Hillary Clinton has a problem. The primary election cycle was supposed to be a coronation walk, with lots of money left over to secure the realm against the Republican pretender. Instead, it has turned into a civil war against a determined and resourceful foe and has left the royal treasury bare.
Yesterday Hillary loaned her campaign $5 million.
The Clinton majority was supposed to include most women, blacks, Hispanics and liberal men. But Barack Obama keeps gaining, and the coronation march has become a desperate holding action.
Blacks are going Obama’s way in huge numbers, as well they might, despite efforts of older black Democratic overseers to keep them on the Clinton plantation.
Men generally are deserting Clinton. Not just the liberals – the Kennedy’s, Kerry and others – but also the lunch bucket guys.
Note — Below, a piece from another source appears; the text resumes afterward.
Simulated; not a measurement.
{"material": "amorphous SiO₂/largely crystalline HfO₂ with an oxide layer of 50% Ca and 50% Zr", "family": "dipole layers between amorphous silica and largely crystalline hafnia", "design": {"dopant": "Zr", "codopant": "Ca", "share": 50}, "added_cations_1e14_per_cm2": {"Ca": 3.63, "Zr": 3.63}, "method": "Learned potentials made this structure. NEP89 quenched the two films, and PET-MAD relaxed them, and then, with every mass set to 25 u, melted the middle of the stack at 5000 K, held it at 3200 K for 4.5 ps, cooled it to 1400 K in 9 ps and then to 100 K, and relaxed it. r²SCAN at 500 eV (PAW, Γ point, dipole correction) then relaxed it for up to 12 steps, towards 0.12 eV/Å. Atoms tagged 0 stayed where the potentials put them, and those tagged 2 moved as one body. The undoped stacks' and crystalline oxides' values were calculated beforehand in the DFT code, with the same PAW files. A threshold shift is the vacuum step of a blank, which is the same stack with a layer of HfO₂, less this stack's.", "check_against_measurements": "This method missed its check: for six elements, differences between mean shifts were 0.32 V off, where 0.25 was allowed and predicting no change gives 0.44. That supports a large change's direction, and not its size. The other quantities are unchecked. No measured shift was compared for Ca. No measured shift was compared for Zr.", "limits": "There is no silicon channel, gate metal or fixed charge, and the layer was put at the interface by hand. The potentials have no explicit long-range electrostatics. PET-MAD's energies favour large dipoles more than r²SCAN's do, so it probably exaggerates differences between layers. The slab's free faces can set its gap. The melt's height is fixed by an assumed volume for each oxide, which the added thickness mostly repeats.", "note": "This is one small glass. Its step scatters from glass to glass by 0.6 to 1.2 V, depending on the layer, so only the mean of many is a prediction. A state's shares are as the DFT code divides it among the atoms, and another division would give other shares.", "zero_of_the_shifts": "The blank only adds HfO₂ to HfO₂, which should shift nothing, yet its vacuum step lies 0.26 ± 0.05 V from that of the stack with no layer, for an unknown cause. So the zero of these shifts is unsure by about that much, and those from the blank were mostly more negative than the measured ones.", "threshold_shift_of_all_cells_V": {"mean": -0.482, "standard_error": 0.075, "cells": 127, "mean_from_the_stack_with_no_layer": -0.213}, "r2SCAN": {"vacuum_step_hafnia_less_silica_eV": -0.708, "slab_gap_eV": 4.459, "highest_filled_state_shares": {"O": 0.95, "Si": 0.0, "Hf": 0.04, "Zr": 0.0, "Ca": 0.0}, "lowest_empty_state_shares": {"O": 0.39, "Si": 0.02, "Hf": 0.31, "Zr": 0.25, "Ca": 0.03}, "threshold_shift_V": -0.558, "largest_force_left_eV_per_angstrom": 0.081, "dopants": {"Ca": {"effective_coordination_number": 5.21, "oxygen_bond_angstrom": 2.39, "share_of_its_oxygens_on_Si": 0.57, "share_of_its_oxygens_on_Hf": 0.38}, "Zr": {"effective_coordination_number": 6.04, "oxygen_bond_angstrom": 2.122, "share_of_its_oxygens_on_Si": 0.25, "share_of_its_oxygens_on_Hf": 0.65}}, "Si_O_Si_bridges": 45, "oxygens_on_one_Si": 7, "O_O_bonds": 0}, "structure_from_the_learned_potentials": {"cell_angstrom": [10.5, 10.5, 29.0], "elements": "O O Si O O O O O O Si Si O Si Si Si O O O Si O O O Si O O O Si Si O O Si O O O Si O Si O O Si O O O O O Si O Si O Si Si O O Si Si Si O O O O O Si O O O O Si Si O O O O Hf O O Hf Hf O O Hf O O O Hf O O O O O O O O O Hf O O O Hf Hf O O Hf O Hf O O Hf O Hf O Hf O O O Hf O Hf Hf O O O O O Hf Hf O Hf Hf Hf Hf O O O O O O Hf O O O O Hf O O O O O Zr O O O Ca O Ca Ca O O O Ca Zr O Zr Zr O", "tags": "01111011100000101111101111100001011011100010001001100011011011101101010121122121111122211211222211222111122221212111122222112112111111221122222211111111111111111111", "positions_angstrom": [[4.499, 5.243, 8.111], [1.91, 2.662, 9.859], [5.823, 4.013, 12.005], [8.351, 6.971, 14.108], [3.864, 7.928, 12.066], [5.368, 9.921, 7.94], [7.043, 4.512, 12.954], [9.193, 0.318, 9.999], [8.183, 6.211, 11.237], [0.792, 3.009, 8.761], [7.914, 2.068, 6.487], [8.447, 5.785, 8.62], [2.76, 0.124, 5.746], [0.438, 2.083, 5.976], [8.631, 6.828, 9.84], [2.792, 8.955, 5.333], [0.952, 4.634, 11.438], [10.228, 7.126, 9.962], [0.365, 5.358, 12.758], [7.964, 8.365, 9.721], [1.569, 8.642, 10.865], [0.823, 3.657, 5.592], [4.986, 6.756, 11.942], [6.018, 1.179, 9.926], [9.516, 8.919, 11.753], [8.089, 2.229, 11.371], [0.738, 3.97, 15.319], [3.788, 9.513, 8.134], [1.086, 4.467, 8.042], [6.609, 2.054, 5.482], [2.963, 7.455, 6.164], [5.1, 6.587, 10.316], [4.731, 3.863, 5.856], [5.745, 2.364, 12.267], [4.668, 5.154, 9.698], [4.02, 1.155, 5.328], [2.243, 3.724, 11.056], [0.519, 6.96, 12.566], [4.635, 5.12, 12.53], [8.201, 5.135, 7.163], [9.337, 1.757, 5.734], [6.716, 5.608, 6.594], [0.029, 1.692, 11.947], [8.079, 3.522, 7.191], [2.84, 0.066, 7.366], [6.01, 0.874, 8.356], [5.801, 4.149, 10.374], [5.057, 2.26, 6.014], [9.622, 5.495, 6.393], [9.532, 1.77, 10.697], [6.708, 1.348, 11.366], [3.342, 8.028, 7.641], [1.396, 0.926, 5.286], [5.08, 5.308, 6.582], [3.067, 9.128, 11.228], [7.843, 6.042, 12.856], [7.493, 1.018, 7.677], [2.89, 10.395, 12.188], [0.304, 10.138, 18.197], [1.676, 6.366, 6.181], [3.251, 4.74, 10.315], [8.416, 9.579, 10.707], [9.882, 2.866, 9.568], [4.261, 6.503, 5.783], [3.671, 9.516, 9.77], [9.352, 4.931, 13.032], [0.707, 5.04, 6.53], [0.251, 7.892, 11.286], [0.707, 1.94, 7.558], [2.699, 2.937, 12.376], [5.08, 1.998, 7.627], [7.232, 10.28, 11.648], [9.109, 4.738, 22.175], [5.677, 10.236, 20.022], [7.375, 10.352, 18.079], [3.858, 2.152, 23.28], [7.358, 2.152, 23.282], [5.576, 2.326, 19.842], [5.606, 6.101, 23.655], [7.117, 1.015, 16.165], [2.138, 10.252, 20.004], [3.932, 10.345, 18.235], [5.618, 7.482, 19.718], [9.059, 8.969, 18.326], [0.354, 8.875, 21.899], [9.11, 3.296, 23.704], [3.857, 8.874, 21.896], [3.943, 4.97, 18.072], [9.004, 1.923, 16.395], [3.861, 6.152, 21.696], [7.363, 7.753, 17.842], [9.806, 4.436, 15.934], [7.352, 8.873, 21.897], [9.102, 9.987, 22.182], [7.355, 6.154, 21.696], [9.103, 0.852, 23.654], [2.175, 5.041, 20.004], [0.197, 6.33, 19.518], [5.605, 9.991, 22.185], [7.362, 3.624, 21.888], [2.106, 3.294, 23.698], [0.377, 1.14, 19.59], [7.46, 4.942, 17.862], [5.629, 3.727, 18.349], [9.015, 5.054, 20.062], [0.358, 6.155, 21.695], [5.61, 4.74, 22.173], [5.606, 0.856, 23.661], [0.354, 7.398, 23.285], [9.067, 10.293, 20.044], [3.856, 7.398, 23.285], [1.97, 7.503, 19.511], [9.101, 8.542, 23.709], [5.712, 4.954, 19.968], [9.152, 3.424, 17.811], [9.02, 7.578, 19.867], [7.402, 6.314, 19.536], [0.356, 2.151, 23.279], [2.105, 6.099, 23.651], [3.86, 3.623, 21.886], [2.106, 0.852, 23.652], [0.353, 0.904, 21.695], [9.169, 9.643, 16.238], [7.381, 1.16, 19.631], [7.352, 7.398, 23.286], [0.281, 4.718, 18.285], [2.234, 9.13, 18.256], [2.105, 9.986, 22.18], [5.654, 8.986, 18.3], [3.805, 6.44, 19.488], [6.361, 7.024, 12.688], [9.174, 2.289, 19.553], [2.111, 2.309, 19.848], [2.123, 10.27, 16.484], [3.863, 0.904, 21.698], [2.105, 8.541, 23.708], [3.852, 1.223, 19.688], [5.541, 10.095, 16.295], [7.353, 0.904, 21.698], [0.358, 3.624, 21.884], [5.603, 8.545, 23.714], [2.109, 4.738, 22.173], [9.106, 6.101, 23.653], [5.608, 3.298, 23.7], [3.89, 7.887, 17.917], [0.388, 10.451, 14.207], [3.844, 2.391, 17.898], [0.164, 0.567, 16.13], [0.615, 2.209, 17.761], [5.538, 2.282, 15.904], [3.094, 1.533, 14.627], [8.738, 9.338, 13.986], [2.094, 3.996, 16.202], [8.83, 2.724, 13.706], [8.77, 6.481, 16.238], [1.254, 4.946, 14.069], [0.52, 2.482, 14.668], [7.197, 2.428, 17.962], [3.598, 3.702, 14.355], [1.689, 1.141, 13.187], [10.363, 7.457, 17.747], [2.118, 3.761, 18.317], [3.975, 0.904, 16.308], [7.694, 0.848, 14.311]]}, "structure_after_r2SCAN": {"cell_angstrom": [10.5, 10.5, 29.0], "elements": "O O Si O O O O O O Si Si O Si Si Si O O O Si O O O Si O O O Si Si O O Si O O O Si O Si O O Si O O O O O Si O Si O Si Si O O Si Si Si O O O O O Si O O O O Si Si O O O O Hf O O Hf Hf O O Hf O O O Hf O O O O O O O O O Hf O O O Hf Hf O O Hf O Hf O O Hf O Hf O Hf O O O Hf O Hf Hf O O O O O Hf Hf O Hf Hf Hf Hf O O O O O O Hf O O O O Hf O O O O O Zr O O O Ca O Ca Ca O O O Ca Zr O Zr Zr O", "tags": "01111011100000101111101111100001011011100010001001100011011011101101010121122121111122211211222211222111122221212111122222112112111111221122222211111111111111111111", "positions_angstrom": [[4.499, 5.243, 8.111], [1.932, 2.661, 9.833], [5.86, 3.995, 11.973], [8.4, 6.96, 14.063], [3.885, 7.896, 12.049], [5.368, 9.921, 7.94], [7.078, 4.49, 12.923], [9.202, 0.317, 9.96], [8.195, 6.21, 11.211], [0.792, 3.009, 8.761], [7.914, 2.068, 6.487], [8.447, 5.785, 8.62], [2.76, 0.124, 5.746], [0.438, 2.083, 5.976], [8.64, 6.836, 9.821], [2.792, 8.955, 5.333], [0.97, 4.627, 11.389], [10.24, 7.132, 9.923], [0.391, 5.358, 12.707], [7.974, 8.365, 9.693], [1.599, 8.64, 10.84], [0.823, 3.657, 5.592], [5.018, 6.733, 11.933], [6.011, 1.169, 9.924], [9.543, 8.923, 11.703], [8.088, 2.216, 11.337], [0.796, 3.966, 15.244], [3.788, 9.513, 8.134], [1.086, 4.467, 8.042], [6.609, 2.054, 5.482], [2.963, 7.455, 6.164], [5.146, 6.575, 10.307], [4.731, 3.863, 5.856], [5.758, 2.355, 12.251], [4.694, 5.147, 9.694], [4.02, 1.155, 5.328], [2.269, 3.721, 11.031], [0.534, 6.96, 12.517], [4.676, 5.097, 12.498], [8.201, 5.135, 7.163], [9.337, 1.757, 5.734], [6.716, 5.608, 6.594], [0.038, 1.682, 11.91], [8.079, 3.522, 7.191], [2.84, 0.066, 7.366], [6.01, 0.874, 8.356], [5.832, 4.132, 10.342], [5.057, 2.26, 6.014], [9.622, 5.495, 6.393], [9.532, 1.764, 10.672], [6.713, 1.33, 11.362], [3.342, 8.028, 7.641], [1.396, 0.926, 5.286], [5.08, 5.308, 6.582], [3.1, 9.103, 11.218], [7.877, 6.021, 12.828], [7.493, 1.018, 7.677], [2.948, 10.378, 12.168], [0.358, 10.14, 18.121], [1.676, 6.366, 6.181], [3.275, 4.744, 10.305], [8.43, 9.58, 10.671], [9.882, 2.873, 9.555], [4.261, 6.503, 5.783], [3.695, 9.504, 9.763], [9.378, 4.925, 12.977], [0.707, 5.04, 6.53], [0.274, 7.896, 11.241], [0.707, 1.94, 7.558], [2.732, 2.937, 12.345], [5.08, 1.998, 7.627], [7.247, 10.262, 11.614], [9.166, 4.775, 22.089], [5.733, 10.261, 19.936], [7.432, 10.359, 17.999], [3.914, 2.188, 23.195], [7.414, 2.189, 23.197], [5.627, 2.349, 19.766], [5.664, 6.137, 23.57], [7.158, 1.002, 16.078], [2.196, 10.274, 19.915], [3.992, 10.342, 18.151], [5.675, 7.503, 19.643], [9.112, 8.979, 18.263], [0.41, 8.911, 21.813], [9.167, 3.333, 23.619], [3.914, 8.911, 21.81], [4.001, 4.978, 17.989], [9.049, 1.91, 16.307], [3.918, 6.189, 21.611], [7.423, 7.756, 17.772], [9.86, 4.421, 15.856], [7.409, 8.91, 21.812], [9.159, 10.023, 22.096], [7.412, 6.191, 21.611], [9.16, 0.889, 23.569], [2.233, 5.062, 19.91], [0.264, 6.333, 19.433], [5.662, 10.027, 22.099], [7.419, 3.66, 21.803], [2.163, 3.33, 23.613], [0.437, 1.151, 19.507], [7.526, 4.947, 17.777], [5.683, 3.736, 18.276], [9.069, 5.066, 19.972], [0.415, 6.191, 21.61], [5.667, 4.777, 22.088], [5.663, 0.892, 23.576], [0.411, 7.434, 23.199], [9.123, 10.314, 19.961], [3.913, 7.435, 23.199], [2.026, 7.518, 19.431], [9.158, 8.579, 23.624], [5.769, 4.98, 19.88], [9.197, 3.425, 17.725], [9.083, 7.594, 19.794], [7.461, 6.328, 19.458], [0.413, 2.188, 23.193], [2.162, 6.135, 23.566], [3.917, 3.659, 21.801], [2.163, 0.888, 23.566], [0.41, 0.94, 21.61], [9.219, 9.634, 16.17], [7.43, 1.174, 19.546], [7.409, 7.435, 23.2], [0.337, 4.711, 18.208], [2.287, 9.129, 18.18], [2.162, 10.022, 22.094], [5.71, 8.989, 18.23], [3.864, 6.449, 19.404], [6.388, 6.994, 12.688], [9.228, 2.293, 19.446], [2.166, 2.329, 19.764], [2.179, 10.254, 16.408], [3.92, 0.94, 21.612], [2.162, 8.578, 23.622], [3.907, 1.232, 19.602], [5.602, 10.08, 16.21], [7.41, 0.941, 21.613], [0.415, 3.66, 21.799], [5.66, 8.582, 23.628], [2.166, 4.774, 22.088], [9.163, 6.137, 23.568], [5.665, 3.335, 23.614], [3.951, 7.888, 17.844], [0.44, 10.437, 14.154], [3.906, 2.392, 17.81], [0.213, 0.56, 16.075], [0.677, 2.202, 17.671], [5.574, 2.261, 15.779], [3.127, 1.513, 14.568], [8.807, 9.314, 13.941], [2.153, 3.989, 16.122], [8.886, 2.711, 13.669], [8.822, 6.482, 16.193], [1.288, 4.955, 14.008], [0.577, 2.48, 14.599], [7.228, 2.428, 17.862], [3.694, 3.667, 14.329], [1.73, 1.134, 13.138], [10.417, 7.453, 17.675], [2.173, 3.762, 18.229], [4.025, 0.875, 16.234], [7.745, 0.824, 14.23]]}, "run_times": ["melt and quench of 2 cells with the learned potential PET-MAD, 64 runs (164 atoms): 1,963 to 5,732 s each on 4 vCPUs (AMD EPYC, Intel Xeon).", "r²SCAN relaxation, 127 runs (164 atoms): 104 to 916 s each on 16 vCPUs (AMD EPYC, Intel Xeon).", "HSE06 single point, 4 runs (164 atoms): 477 to 692 s each on 16 vCPUs (AMD EPYC, Intel Xeon)."]}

Obama was wise to give a nod to the legacy of Ronald Reagan, and Clinton was unwise to heap scorn upon him for doing so, the kind of scorn reserved for George Bush. Ronald Reagan is not George Bush.
More important, a lot of male Democrats voted for Ronald Reagan, twice.
And the Clinton base among women has been reduced to mostly older white women, and that is being offset by the legions of young voters of both genders and all races that Obama has attracted.
What to do?
The first tactic was for Hillary to stay on message, deploy the surrogates to rough up Obama, and then send in Bill to divide Hispanics against blacks.
It didn’t work well enough. The news out of Super Tuesday is that Obama is gaining. The Clinton campaign is short of cash. This has to stop.
What to do?
The answer has been telegraphed by the Clinton campaign. The much vaunted but somewhat suspect Clinton claim to the experience that makes Hillary “ready on day one” needs to be demonstrated. It is no accident that in recent days the experience that Hillary is now trumpeting is her ability to withstand the feared REPUBLICAN ATTACK MACHINE.
The Clintons are about to gear up their attack machine, hoping to bait Obama sufficiently to give Hilary the chance to say, “See? If he can’t take the heat from fellow Democrats and friends, he’ll never survive the general election against the unscrupulous Republican enemy.”
It will be one more demonstration of character on the part of the Clinton’s, and a test of Obama’s character to see if he can finesse them.